As we step into 2026, La Niña’s cooling effects mark a sharp contrast to the record-high temperatures driven by El Niño at this time last year.
Yet, with each passing year, the stakes of climate change rise, as we increasingly find ourselves living the future we were once warned about. When it was signed, the Paris Agreement was a landmark in environmental diplomacy, yet, 10 years later, it means almost nothing in the climate fight.
However, not all hope is lost as the International Energy Agency (IEA) expects renewable sources of energy to make up 36% of the world’s power, higher than coal’s contribution of 32%. This was attributed to hydropower, being the world’s largest source of renewable electricity, coupled with solar and wind energy’s growing demand in the last few years.

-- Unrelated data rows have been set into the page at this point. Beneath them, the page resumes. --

DFT-r2SCAN run on CaFeMo2O8 (I-4, no. 82) finished: net magnetization = 0.00 μ_B/atom
r²SCAN+U run on bismuth chromite (Pna21, no. 33) finished: net magnetization = 0.00 μ_B/atom; vs expt.: BiCrO3 (C2/c): saturation moment per atom = 0.01 μB (in a saturating field, approximate weak net moment of antiferromagnet, below 120 K)
DFT-r2SCAN run on Ca4Cu3ThO12 (Im-3, no. 204) finished: net magnetization = 0.00 μ_B/atom
DFT-r2SCAN run on Sr2NbHO3 (Immm, no. 71) finished: net magnetization = 0.00 μ_B/atom
r²SCAN+U run on K4Mn3F11 (Pm) finished: net magnetization = 0.22 μ_B/atom
DFT-PBEsol run on TlMo3Se3 (P63/m, no. 176) finished: net magnetization = 0.00 μ_B/atom
r²SCAN+rVV10 run on As2OS2 (Cm, no. 8) finished: net magnetization = 0.00 μ_B/atom
r²SCAN+rVV10 run on eriochalcite (CuCl2·2H2O) finished: net magnetization = 0.00 μ_B/atom
DFT-HSE06 run on LuMgO2F (P63/mmc) finished: net magnetization = 0.00 μ_B/atom
HSEsol run on SiPN (Pm, no. 6) finished: net magnetization = 0.00 μ_B/atom
DFT-PBE run on Mg2Ir6B (Fm-3m, no. 225) finished: net magnetization = 0.00 μ_B/atom
DFT-r2SCAN run on K3Ni2Cl2F5 (I4/mmm, no. 139) finished: net magnetization = 0.00 μ_B/atom
r²SCAN+rVV10 run on FrYS2 (R-3m) finished: net magnetization = 0.00 μ_B/atom
DFT-r2SCAN run on dibarium silicide (Pnma, no. 62) finished: net magnetization = 0.00 μ_B/atom
DFT-r2SCAN run on LiIr3 (P63/mmc, no. 194) finished: net magnetization = 0.00 μ_B/atom
r²SCAN+rVV10 run on U2O2Cl5 (Cmmm, no. 65) finished: net magnetization = 0.00 μ_B/atom
DFT-r2SCAN run on disodium hexachloropalladate (R-3, no. 148) finished: net magnetization = 0.00 μ_B/atom
DFT-r2SCAN run on Sr2Ir2CuSi3 (Amm2, no. 38) finished: net magnetization = 0.00 μ_B/atom
r²SCAN+U run on CsFe2AuO5 (Pmma, no. 51) finished: net magnetization = 0.00 μ_B/atom
DFT-r2SCAN run on lithium tetrahydridoborate (P31c, no. 159) finished: net magnetization = 0.00 μ_B/atom
HSEsol run on B8 baria finished: net magnetization = 0.00 μ_B/atom
r²SCAN+rVV10 run on Ca4Ni3C18 (P-3m1, no. 164) (remark: the magnetic order is undecided) finished: net magnetization = 0.03 μ_B/atom
DFT-r2SCAN run on Na2PbO3 (C2/c) finished: net magnetization = 0.00 μ_B/atom
DFT-PBE run on Nd3B2N4 (Immm, no. 71) (remark: 4f moments left out) finished: net magnetization = 0.00 μ_B/atom
DFT-PBE run on lithium hexaboride (F-43m, no. 216) finished: net magnetization = 0.00 μ_B/atom
r²SCAN+U run on LiMgZnVO4 (P41, no. 76) (remark: the magnetic order is undecided) finished: net magnetization = 0.25 μ_B/atom
DFT-r2SCAN run on Pt3Si (Pm-3m, no. 221) finished: net magnetization = 0.00 μ_B/atom
DFT-PBE run on MoPtSi (P-62m, no. 189) finished: net magnetization = 0.00 μ_B/atom
r²SCAN+U run on Fe4O5(OH)3 (Pm, no. 6) (remark: the magnetic order is undecided) finished: net magnetization = 0.00 μ_B/atom
DFT-r2SCAN run on BeB11C3 (Cm, no. 8) finished: net magnetization = 0.00 μ_B/atom
r²SCAN+U run on BaCo2(PO4)2·H2O (C2, no. 5) finished: net magnetization = 0.00 μ_B/atom
r²SCAN+rVV10 run on LaRuI (P-3m1, no. 164) finished: net magnetization = 0.15 μ_B/atom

Nonetheless, science has given us the opportunity for a new source of sustainable energy, one that seems almost impossible, but has proven laudable for its astounding mechanics: nuclear fusion.
China’s artificial Sun
Inside China’s Institute of Plasma Physics in Hefei, lies the Experimental Advanced Superconducting Tokamak (EAST), otherwise dubbed as the ‘artificial Sun’. This hefty piece of technology was built for the sole reason to prove that nuclear fusion could be steady and sustainable, whereas previous reactors only proved that fusion was possible.
The way EAST works is that deuterium, which can be obtained from seawater, is pumped into a doughnut-shaped vacuum chamber. Then scientists hit it with massive amounts of energy, to turn gas into plasma, which is essentially a soup of charged particles. In future commercial use, the heat produced would be used to boil water, create steam and spin a turbine to generate electricity.
One issue that has persisted throughout global fusion reactor development is the Greenwald Limit which caps how much fuel a reactor can hold. Since higher density is required to produce more energy, this limit prevents reactors from reaching ignition.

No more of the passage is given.